How to create and add new features to the dataframe with feature-engine?

Example code for creating and adding new features to a data frame using the feature-engine. It also answer following questions:

  • How to directly read weather data from website?
  • How to set DatetimeIndex as index?
  • How to use basic functions to groups of features, returning one or more additional variables?
  • How to use basic mathematical operations between a group of variables and one or more reference features, adding the resulting features to the dataframe?
  • How to create 2 new features from numerical variables that better capture the cyclical nature of the original variable?

■ **Things to do**:
**a.** List the five questions that, according to the feature-engine text, the example code also answers.
**b.** In the feature-engine text, what are the 2 new features created from numerical variables said to capture better?
**c.** Decide whether each statement agrees with the feature-engine text, answering yes or no and quoting the deciding words: (i) DatetimeIndex is to be set as a column label. (ii) Using basic functions on groups of features can return more than one additional variable. (iii) The mathematical operations are limited to a single reference feature.

■ **Dataset**:
Relaxed structures from a DFT study of AlEt3 adsorbed on Si0.5Ge0.5(100)-(2×1), with one H on each dimer atom

They can include metastable forms and reference structures, such as a clean host or a free molecule. Learned potentials proposed many of the starting structures, and made any amorphous part.

A slab (AlC6Ge28H39Si28), relaxed in r2SCAN+rVV10 with the first 32 atoms held:
102
Lattice="11.0667 0 0 0 11.0667 0 0 0 32" pbc="T T F"
H 3.598 0.842 5.015
H 9.121 0.841 5.006
H 4.704 1.916 5.021
H 10.257 1.954 5.036
H 0.807 3.582 5.037
H 6.372 3.599 5.017
H 1.93 4.685 5.029
H 7.483 4.721 5.046
H 9.133 6.326 5.044
H 3.584 6.371 5
H 4.724 7.489 5.036
H 10.237 7.505 5.044
H 0.831 9.102 5.049
H 6.342 9.119 5.042
H 1.928 10.234 5.017
H 7.467 10.225 5.018
Ge 2.767 0 5.959
Ge 8.3 0 5.959
Si 0 2.767 5.959
Ge 5.533 2.767 5.959
Ge 2.767 5.533 5.959
Si 8.3 5.533 5.959
Si 0 8.3 5.959
Si 5.533 8.3 5.959
Si 1.383 1.383 7.343
Ge 6.917 1.383 7.343
Si 4.15 4.15 7.343
Ge 9.683 4.15 7.343
Si 1.383 6.917 7.343
Si 6.917 6.917 7.343
Ge 4.15 9.683 7.343
Ge 9.683 9.683 7.343
Si 2.725 2.809 8.672
Si 0.053 5.513 8.703
Ge 5.532 5.533 8.722
Ge 2.753 8.276 8.742
Si 8.261 8.302 8.687
Si 5.55 11.047 8.714
Ge 11.064 0.044 8.762
Ge 8.33 2.741 8.787
Ge 4.122 1.391 9.979
Ge 9.668 6.899 9.986
Si 1.373 4.132 10.135
Si 6.931 4.163 10.063
Si 1.394 9.697 10.059
Si 9.713 1.399 10.229
Ge 4.159 6.917 10.225
Ge 6.907 9.663 10.165
Si 2.77 11.064 11.341
Ge 5.53 2.779 11.372
Si 8.28 5.545 11.353
Ge 11.054 8.319 11.374
Si 0.038 2.77 11.57
Ge 2.737 5.486 11.631
Si 5.542 8.299 11.636
Ge 8.336 11.056 11.632
Si 1.46 1.295 12.805
Ge 9.636 4.239 12.84
Si 6.991 6.835 12.845
Si 4.099 9.791 12.815
Ge 6.825 1.432 12.929
Ge 1.274 6.961 12.95
Si 9.769 9.604 12.913
Ge 4.23 4.075 12.974
Ge 2.245 8.909 14.048
Si 4.989 0.462 14.117
Ge 7.795 3.309 14.146
Si 6.094 5.061 14.116
Ge 8.784 7.788 14.133
Si 0.488 10.617 14.057
Ge 3.246 2.174 14.15
Si 10.496 6.047 14.154
H 3.526 5.885 15.412
H 5.336 0.043 15.505
H 5.809 5.462 15.519
H 10.801 5.63 15.55
H 2.729 8.694 15.521
H 0.173 11.013 15.46
H 2.788 2.482 15.581
H 8.208 2.969 15.588
H 8.353 8.159 15.558
H 5.216 8.545 15.909
H 2.019 5.188 15.957
C 2.906 5.726 16.307
H 0.066 8.135 16.581
H 4.071 3.938 16.873
H 5.69 7.267 17.012
C 5.348 8.304 16.971
Al 2.493 7.51 17.055
C 3.68 4.862 17.314
H 6.171 8.928 17.335
C 0.658 8.083 17.508
H 4.535 5.394 17.738
H 1.065 10.226 17.672
C 4.052 8.504 17.767
H 3.804 9.571 17.817
H 0.159 7.303 18.099
H 3.044 4.565 18.152
C 0.581 9.427 18.242
H 10.619 9.747 18.435
H 4.219 8.206 18.812
H 1.093 9.383 19.207

A slab (AlC6Ge28H39Si28), relaxed in r2SCAN+rVV10 with the first 32 atoms held:
102
Lattice="11.0667 0 0 0 11.0667 0 0 0 32" pbc="T T F"
H 3.598 0.842 5.015
H 9.121 0.841 5.006
H 4.704 1.916 5.021
H 10.257 1.954 5.036
H 0.807 3.582 5.037
H 6.372 3.599 5.017
H 1.93 4.685 5.029
H 7.483 4.721 5.046
H 9.133 6.326 5.044
H 3.584 6.371 5
H 4.724 7.489 5.036
H 10.237 7.505 5.044
H 0.831 9.102 5.049
H 6.342 9.119 5.042
H 1.928 10.234 5.017
H 7.467 10.225 5.018
Ge 2.767 0 5.959
Ge 8.3 0 5.959
Si 0 2.767 5.959
Ge 5.533 2.767 5.959
Ge 2.767 5.533 5.959
Si 8.3 5.533 5.959
Si 0 8.3 5.959
Si 5.533 8.3 5.959
Si 1.383 1.383 7.343
Ge 6.917 1.383 7.343
Si 4.15 4.15 7.343
Ge 9.683 4.15 7.343
Si 1.383 6.917 7.343
Si 6.917 6.917 7.343
Ge 4.15 9.683 7.343
Ge 9.683 9.683 7.343
Si 2.726 2.808 8.675
Si 0.053 5.512 8.701
Ge 5.532 5.532 8.722
Ge 2.754 8.275 8.743
Si 8.259 8.303 8.688
Si 5.549 11.049 8.714
Ge 11.066 0.042 8.761
Ge 8.331 2.739 8.788
Ge 4.118 1.386 9.986
Ge 9.672 6.904 9.981
Si 1.373 4.133 10.136
Si 6.929 4.16 10.062
Si 1.396 9.697 10.058
Si 9.715 1.395 10.228
Ge 4.161 6.914 10.225
Ge 6.903 9.666 10.166
Si 8.286 5.544 11.342
Ge 5.531 2.774 11.377
Ge 11.059 8.317 11.371
Si 2.771 11.054 11.352
Si 0.043 2.764 11.569
Ge 2.727 5.497 11.633
Si 5.532 8.307 11.638
Ge 8.338 11.053 11.633
Si 1.459 1.287 12.809
Ge 9.642 4.24 12.831
Si 7.004 6.851 12.825
Si 4.078 9.774 12.839
Ge 6.825 1.424 12.934
Si 9.776 9.603 12.909
Ge 4.205 4.061 12.973
Ge 1.289 6.99 12.957
Si 6.105 5.049 14.045
Si 4.998 0.44 14.124
Ge 7.808 3.3 14.142
Si 10.52 6.038 14.139
Ge 8.804 7.776 14.127
Ge 2.252 8.904 14.131
Si 0.495 10.607 14.06
Ge 3.252 2.148 14.161
H 3.12 6.33 15.44
H 5.35 0.02 15.511
H 5.874 5.54 15.458
H 10.82 5.606 15.532
H 0.152 11.026 15.451
H 2.8 2.46 15.592
H 8.21 2.989 15.59
H 8.373 8.143 15.553
H 2.643 8.62 15.585
H 2.41 4.792 15.87
H 5.834 7.938 16.043
C 2.954 5.647 16.286
H 5.433 2.793 16.392
H 1.17 6.776 16.928
Al 4.728 5.167 17.017
C 5.554 8.009 17.101
H 4.514 8.345 17.122
C 2.091 6.352 17.343
C 5.28 3.301 17.356
H 6.16 8.811 17.534
H 4.444 2.753 17.812
H 7.391 3.679 17.785
C 5.731 6.668 17.826
H 2.626 7.175 17.825
H 6.796 6.408 17.875
H 1.79 5.661 18.136
C 6.538 3.151 18.22
H 6.839 2.106 18.35
H 5.422 6.779 18.875
H 6.388 3.571 19.217

A slab (AlC6Ge28H39Si28), relaxed in r2SCAN+rVV10 with the first 32 atoms held:
102
Lattice="11.0667 0 0 0 11.0667 0 0 0 32" pbc="T T F"
H 3.598 0.842 5.015
H 9.121 0.841 5.006
H 4.704 1.916 5.021
H 10.257 1.954 5.036
H 0.807 3.582 5.037
H 6.372 3.599 5.017
H 1.93 4.685 5.029
H 7.483 4.721 5.046
H 9.133 6.326 5.044
H 3.584 6.371 5
H 4.724 7.489 5.036
H 10.237 7.505 5.044
H 0.831 9.102 5.049
H 6.342 9.119 5.042
H 1.928 10.234 5.017
H 7.467 10.225 5.018
Ge 2.767 0 5.959
Ge 8.3 0 5.959
Si 0 2.767 5.959
Ge 5.533 2.767 5.959
Ge 2.767 5.533 5.959
Si 8.3 5.533 5.959
Si 0 8.3 5.959
Si 5.533 8.3 5.959
Si 1.383 1.383 7.343
Ge 6.917 1.383 7.343
Si 4.15 4.15 7.343
Ge 9.683 4.15 7.343
Si 1.383 6.917 7.343
Si 6.917 6.917 7.343
Ge 4.15 9.683 7.343
Ge 9.683 9.683 7.343
Si 2.725 2.809 8.676
Si 0.052 5.514 8.704
Ge 5.53 5.534 8.718
Ge 2.752 8.276 8.742
Si 8.26 8.304 8.69
Si 5.549 11.049 8.715
Ge 11.065 0.042 8.759
Ge 8.332 2.74 8.786
Ge 4.119 1.389 9.987
Ge 9.671 6.903 9.989
Si 1.37 4.133 10.139
Si 6.926 4.16 10.053
Si 1.396 9.699 10.057
Si 9.718 1.398 10.225
Ge 4.157 6.913 10.222
Ge 6.907 9.669 10.168
Si 8.272 5.544 11.341
Ge 5.531 2.782 11.372
Ge 11.059 8.323 11.377
Si 2.767 11.059 11.35
Si 0.043 2.762 11.575
Ge 2.733 5.486 11.634
Si 5.531 8.304 11.629
Ge 8.344 11.064 11.633
Si 1.463 1.288 12.822
Ge 9.617 4.224 12.827
Si 6.981 6.838 12.825
Si 4.082 9.775 12.823
Ge 6.835 1.443 12.929
Si 9.784 9.62 12.914
Ge 4.226 4.072 12.976
Ge 1.309 6.999 12.956
Si 5.009 0.442 14.098
Si 6.071 5.089 14.117
Si 10.484 6.072 14.065
Ge 8.771 7.805 14.105
Ge 2.272 8.908 14.14
Si 0.506 10.608 14.082
Ge 3.271 2.151 14.15
Ge 7.773 3.33 14.164
H 2.36 4.723 15.404
H 5.358 0.021 15.486
H 5.764 5.533 15.506
H 10.695 5.588 15.482
H 8.359 8.143 15.543
H 0.163 11.028 15.473
H 2.851 2.434 15.595
H 8.192 2.993 15.603
H 2.696 8.6 15.581
H 3.106 6.253 15.804
H 10.769 3.151 16.013
C 2.563 5.408 16.241
H 0.145 8.296 16.44
H 4.346 4.252 16.833
Al 0.811 5.901 17.015
H 1.017 2.717 17.087
C 11.047 3.063 17.07
C 3.447 4.694 17.275
C 0.277 7.764 17.395
H 10.434 2.259 17.491
H 2.912 3.884 17.779
C 10.881 4.393 17.817
H 9.221 7.391 17.768
H 9.818 4.655 17.881
H 1.106 8.296 17.88
H 3.785 5.385 18.052
C 10.068 7.902 18.235
H 9.772 8.944 18.387
H 0.133 4.266 18.861
H 10.193 7.453 19.224

A slab (AlC6Ge28H39Si28), relaxed in r2SCAN+rVV10 with the first 32 atoms held:
102
Lattice="11.0667 0 0 0 11.0667 0 0 0 32" pbc="T T F"
H 3.598 0.842 5.015
H 9.121 0.841 5.006
H 4.704 1.916 5.021
H 10.257 1.954 5.036
H 0.807 3.582 5.037
H 6.372 3.599 5.017
H 1.93 4.685 5.029
H 7.483 4.721 5.046
H 9.133 6.326 5.044
H 3.584 6.371 5
H 4.724 7.489 5.036
H 10.237 7.505 5.044
H 0.831 9.102 5.049
H 6.342 9.119 5.042
H 1.928 10.234 5.017
H 7.467 10.225 5.018
Ge 2.767 0 5.959
Ge 8.3 0 5.959
Si 0 2.767 5.959
Ge 5.533 2.767 5.959
Ge 2.767 5.533 5.959
Si 8.3 5.533 5.959
Si 0 8.3 5.959
Si 5.533 8.3 5.959
Si 1.383 1.383 7.343
Ge 6.917 1.383 7.343
Si 4.15 4.15 7.343
Ge 9.683 4.15 7.343
Si 1.383 6.917 7.343
Si 6.917 6.917 7.343
Ge 4.15 9.683 7.343
Ge 9.683 9.683 7.343
Si 2.725 2.805 8.673
Si 0.05 5.512 8.702
Ge 5.534 5.535 8.722
Ge 2.755 8.278 8.742
Si 8.256 8.303 8.686
Si 5.55 11.045 8.714
Ge 11.065 0.047 8.762
Ge 8.331 2.742 8.788
Ge 4.12 1.384 9.984
Ge 9.659 6.897 9.981
Si 1.369 4.127 10.132
Si 6.933 4.166 10.063
Si 1.399 9.703 10.057
Si 9.714 1.4 10.23
Ge 4.165 6.922 10.224
Ge 6.905 9.663 10.169
Ge 5.532 2.777 11.364
Si 8.279 5.546 11.364
Ge 11.043 8.327 11.35
Si 2.773 11.058 11.361
Si 0.038 2.769 11.578
Ge 2.736 5.486 11.61
Si 5.544 8.301 11.65
Ge 8.336 11.058 11.631
Si 1.463 1.297 12.819
Si 4.102 9.786 12.847
Ge 6.826 1.436 12.926
Ge 9.636 4.24 12.853
Si 6.993 6.837 12.861
Ge 1.268 6.967 12.902
Si 9.773 9.606 12.904
Ge 4.228 4.077 12.954
Ge 2.234 8.887 14.046
Si 4.994 0.476 14.125
Si 6.078 5.06 14.116
Si 10.519 6.053 14.144
Ge 8.8 7.79 14.132
Si 0.491 10.611 14.06
Ge 3.252 2.188 14.155
Ge 7.786 3.312 14.152
H 5.353 0.085 15.516
H 5.752 5.435 15.517
H 10.873 5.66 15.537
H 2.567 8.483 15.516
H 0.169 11.003 15.462
H 2.821 2.528 15.588
H 8.192 2.968 15.594
H 5.45 7.778 15.645
H 8.39 8.179 15.556
H 2.604 5.886 15.678
H 5.954 9.179 16.553
C 2.763 5.648 16.737
C 5.429 8.223 16.651
H 3.794 5.297 16.823
H 2.97 10.946 16.924
H 2.114 4.798 16.97
Al 3.55 8.485 17.213
H 7.208 7.085 17.293
C 2.5 6.861 17.639
H 1.434 7.119 17.613
C 6.191 7.314 17.629
H 0.746 9.825 17.56
H 5.683 6.357 17.779
C 2.88 10.254 17.775
C 1.437 10.253 18.293
H 1.069 0.189 18.532
H 3.55 10.677 18.535
H 6.282 7.78 18.615
H 2.694 6.582 18.684
H 1.339 9.649 19.198

A slab (AlC6Ge28H39Si28), relaxed in r2SCAN+rVV10 with the first 32 atoms held:
102
Lattice="11.0667 0 0 0 11.0667 0 0 0 32" pbc="T T F"
H 3.598 0.842 5.015
H 9.121 0.841 5.006
H 4.704 1.916 5.021
H 10.257 1.954 5.036
H 0.807 3.582 5.037
H 6.372 3.599 5.017
H 1.93 4.685 5.029
H 7.483 4.721 5.046
H 9.133 6.326 5.044
H 3.584 6.371 5
H 4.724 7.489 5.036
H 10.237 7.505 5.044
H 0.831 9.102 5.049
H 6.342 9.119 5.042
H 1.928 10.234 5.017
H 7.467 10.225 5.018
Ge 2.767 0 5.959
Ge 8.3 0 5.959
Si 0 2.767 5.959
Ge 5.533 2.767 5.959
Ge 2.767 5.533 5.959
Si 8.3 5.533 5.959
Si 0 8.3 5.959
Si 5.533 8.3 5.959
Si 1.383 1.383 7.343
Ge 6.917 1.383 7.343
Si 4.15 4.15 7.343
Ge 9.683 4.15 7.343
Si 1.383 6.917 7.343
Si 6.917 6.917 7.343
Ge 4.15 9.683 7.343
Ge 9.683 9.683 7.343
Si 5.542 -0.001 8.711
Si 2.743 2.8 8.676
Si 0.034 5.517 8.707
Ge 5.531 5.536 8.722
Ge 2.752 8.28 8.74
Si 8.268 8.278 8.687
Ge 11.06 0.051 8.757
Ge 8.336 2.739 8.791
Ge 4.15 1.414 10.032
Ge 9.638 6.867 10.04
Si 1.393 9.71 10.047
Si 1.367 4.123 10.097
Si 6.935 4.167 10.06
Ge 6.91 9.668 10.108
Si 9.717 1.398 10.238
Ge 4.158 6.92 10.219
Si 2.764 0.003 11.351
Ge 5.591 2.812 11.438
Si 8.236 5.496 11.44
Ge 11.051 8.327 11.354
Si 0.057 2.784 11.56
Ge 2.707 5.475 11.584
Si 5.544 8.35 11.585
Ge 8.32 11.026 11.593
Si 1.459 1.3 12.821
Si 6.95 6.905 12.836
Si 4.077 9.78 12.813
Ge 6.88 1.4 12.945
Ge 9.643 4.182 12.892
Ge 1.285 6.983 12.905
Si 9.78 9.617 12.895
Ge 4.203 4.102 12.958
Si 5.005 0.443 14.094
Si 10.526 6.05 14.119
Ge 8.802 7.793 14.111
Ge 2.263 8.876 14.099
Si 0.512 10.594 14.06
Ge 3.269 2.174 14.153
Si 5.418 5.752 14.2
Ge 8.455 2.612 14.357
H 9.553 1.52 14.473
H 4.383 6.752 14.605
H 10.893 5.713 15.526
H 2.664 8.541 15.546
H 0.188 10.976 15.467
H 5.327 11.058 15.48
H 2.847 2.5 15.598
H 7.283 5.125 15.624
H 8.402 8.167 15.551
C 6.205 5.189 15.85
H 5.791 4.194 16.074
H 10.861 3.449 16.579
Al 7.784 3.264 16.653
H 6.313 7.157 16.757
H 5.582 1.945 16.887
H 7.455 0.233 17.028
C 5.959 6.156 17.008
H 4.893 6.228 17.227
H 9.243 5.294 17.252
C 6.453 2.116 17.529
C 10.505 3.57 17.606
C 9.14 4.279 17.652
C 7.081 0.763 17.909
H 6.474 5.839 17.919
H 10.459 2.568 18.043
H 0.209 4.122 18.151
H 6.365 0.099 18.401
H 6.069 2.612 18.429
H 7.926 0.886 18.592
H 8.82 4.4 18.694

■ **Response list**:
**a.**
- How to directly read weather data from website?
- How to set DatetimeIndex as index?
- How to use basic functions to groups of features, returning one or more additional variables?
- How to use basic mathematical operations between a group of variables and one or more reference features, adding the resulting features to the dataframe?
- How to create 2 new features from numerical variables that better capture the cyclical nature of the original variable?

**b.** The cyclical nature of the original variable.

**c.**
(i) No: "set DatetimeIndex as index"
(ii) Yes: "returning one or more additional variables"
(iii) No: "one or more reference features"